Lebanon is burning - it leaps, like a wounded horse, at the edge of the desert
and I am looking for a fat girl
to rub myself against on the tram,
for a Bedouin-looking man to knock down somewhere.
My country is on the verge of collapse,
shivering like a naked lioness
and I am looking for two green eyes
and a quaint cafe by the sea,
looking for a desperate village girl to deceive.
There's something both familiar and alien about the poem to this English reader. The tension between public and private concerns, apparently a habitual theme of al-Maghut's, must resonate across all cultures.
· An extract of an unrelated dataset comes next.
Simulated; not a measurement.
{"formula": "Ni0.746Cu0.254", "space_group": "Fm-3m", "property": "random alloy", "of": {"alloy": "Ni1-xCux", "x": 0.254}, "method": {"name": "r²SCAN on a special quasirandom cell of 63 atoms, at 0 K and without the entropy of mixing", "program": "The DFT code, and icet 4.0 for the arrangement", "known_error": "In our tests on eight alloys of two metals, the mixing energy missed the measured or fitted one by 17 meV per atom on average, and by 48 in Cu–Au."}, "notes": ["The cell's spins were started in the ferromagnetic order that was found for Ni. No other start was tried, so a lower state may exist, and a real alloy's spins may be disordered. The mixing energy is taken from each end member's own lowest state, which for Cu has no moments.", "In our tests on metals, r²SCAN made strong magnets' moments 14% too large on average, and gave moments to many that have no magnetic order, which can also shift a mixing energy.", "The distances are means over each shared site's 12 nearest atoms.", "The formation energy is relative to ferromagnetic fcc Ni and fcc Cu.", "Our list of phases has no other structure of this formula, so none was compared."], "values": {"mixing_energy_meV_per_atom": 38.9, "interaction_parameter_eV_per_shared_site": 0.205, "formation_energy_eV_per_atom": 0.039, "net_spin_moment_μB_per_atom": 0.48, "mean_sizes_of_spin_moments_in_atomic_spheres_μB": {"Ni": 0.7}, "density_g_per_cm3": 9.28, "volume_Å3_per_atom": 10.72, "volume_above_vegards_law_percent": -0.2, "mean_nearest_neighbour_distances_Å": {"Ni–Ni": 2.47, "Ni–Cu": 2.49, "Cu–Cu": 2.48}}, "structure": {"cell": {"a": 3.501}, "sites": [[{"Ni": 0.746, "Cu": 0.254}, "4a", 0, 0, 0]], "relaxed_in": "r²SCAN", "starting_structure": "one between the relaxed Ni and Cu, both begun in the structure of Ni, which is a measured one from the Crystallography Open Database"}, "ground_state": {"method": "r²SCAN", "program": "dft", "energy_above_hull_meV_per_atom": 39}, "notes_on_the_results": {"notes": ["The mixing energy takes the end members on the cell's own k-points, and would be 39.1 meV per atom with them on their usual meshes. In our tests on small cells of metals, the k-points left errors of up to 4 meV per atom in the mixing energy.", "The structure is the supercell's average, in Ni's symmetry, and the atoms lie up to 0.05 Å from its sites. A learned potential took the relaxation's first steps, and DFT finished it."]}, "run_times": {"this_property": ["r²SCAN single point, 16 runs: from 1 s (1 atom, 9×9×9 k-mesh, spin-polarised) to 1.9 min (1 atom, 9,450 k-points, spin-polarised) on 4 vCPUs, summing to 3.4 min.", "r²SCAN single point (63 atoms, 150 k-points, spin-polarised): 3.3 h on 32 vCPUs (AMD EPYC).", "r²SCAN relaxation, 5 runs: from 4 s (1 atom, 26×26×26 k-mesh, 2 steps) to 24 s (2 atoms, 4,000 k-points, spin-polarised, 5 steps) on 4 vCPUs (Intel Xeon), summing to 64 s.", "r²SCAN relaxation, 2 runs (spin-polarised): 27 s (2 atoms, 10,976 k-points, 5 steps) and 9.2 h (63 atoms, 80 k-points, 6 steps) on 16 vCPUs.", "r²SCAN single point with band energies, 2 runs (1 atom): 2 s (16×16×16 k-mesh, bands at 515 k-points) and 10 s (27×27×27 k-mesh, bands at 572 k-points, spin-polarised) on 4 vCPUs (Intel Xeon).", "The learned potential PET-MAD, first guess at the structure, which DFT may not use (1 atom): 13 s on 4 vCPUs (AMD EPYC).", "The learned potential PET-OMat, relaxations of the shaken end members, with the choice of their supercell (63 atoms): 25 s on 4 vCPUs (AMD EPYC).", "icet and the learned potential PET-OMat, search for a special quasirandom structure, and its relaxation to start DFT from (63 atoms): 24 s on 4 vCPUs (Intel Xeon).", "Together these used 255 vCPU-hours.", "Its runs, timed or not, include those on its pure end members."]}}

But the high-flown Arab nationalism of 'Lebanon is burning' (which the poem expands upon as it continues) is strange to my ears and mind, even though I can see it is ironised. The structure and effect of the poem is fairly clear. The particular public concerns, and the attitudes towards those concerns which the poems assume and play with, are unfamiliar, so that in reading the poem I feel simultaneously impressed, amused, doubtful and irritated. It hardly helps that the picture of Arab nationalism that the rhetoric suggests - 'Scream, voiceless country!' - accords in its simplicity, passion and nakedness with my own, no doubt orientalising, prejudices, with regard both to the nationalism itself and to the poetry that reflects it. While al-Maghut's poetry undermines that prejudice by showing me an Arabic poet taking up an ironic attitude to all that, it confirms it by implying that he is working against a tradition which is really like that.
Not his fault, of course, and the solution is for me to read more modern Arabic poetry in translation. But I've got the rest of Joy is Not My Profession to tackle yet, not to mention twenty German poets and a hundred writing in English, and the rest. The more you read, the less you feel you've read...
From what I read so far, the translators, John Asfour and Alison Burch, are right when they talk in the introduction about him 'juxtapos[ing] modern colloquial speech with the occasional traditional poetic idiom... In his poetry the satire is pervasive at every level'. The most striking poem I have read is one quoted both in the PNR and in Asfour and Burch's introduction, 'When the Words Burn'. Its opening would not shame any poet I can think of:
Poetry, this immortal carcass, bores me.
Lebanon is burning - it leaps, like a wounded horse, at the edge of the desert
and I am looking for a fat girl
to rub myself against on the tram,
for a Bedouin-looking man to knock down somewhere.
My country is on the verge of collapse,
shivering like a naked lioness
and I am looking for two green eyes
and a quaint cafe by the sea,
looking for a desperate village girl to deceive.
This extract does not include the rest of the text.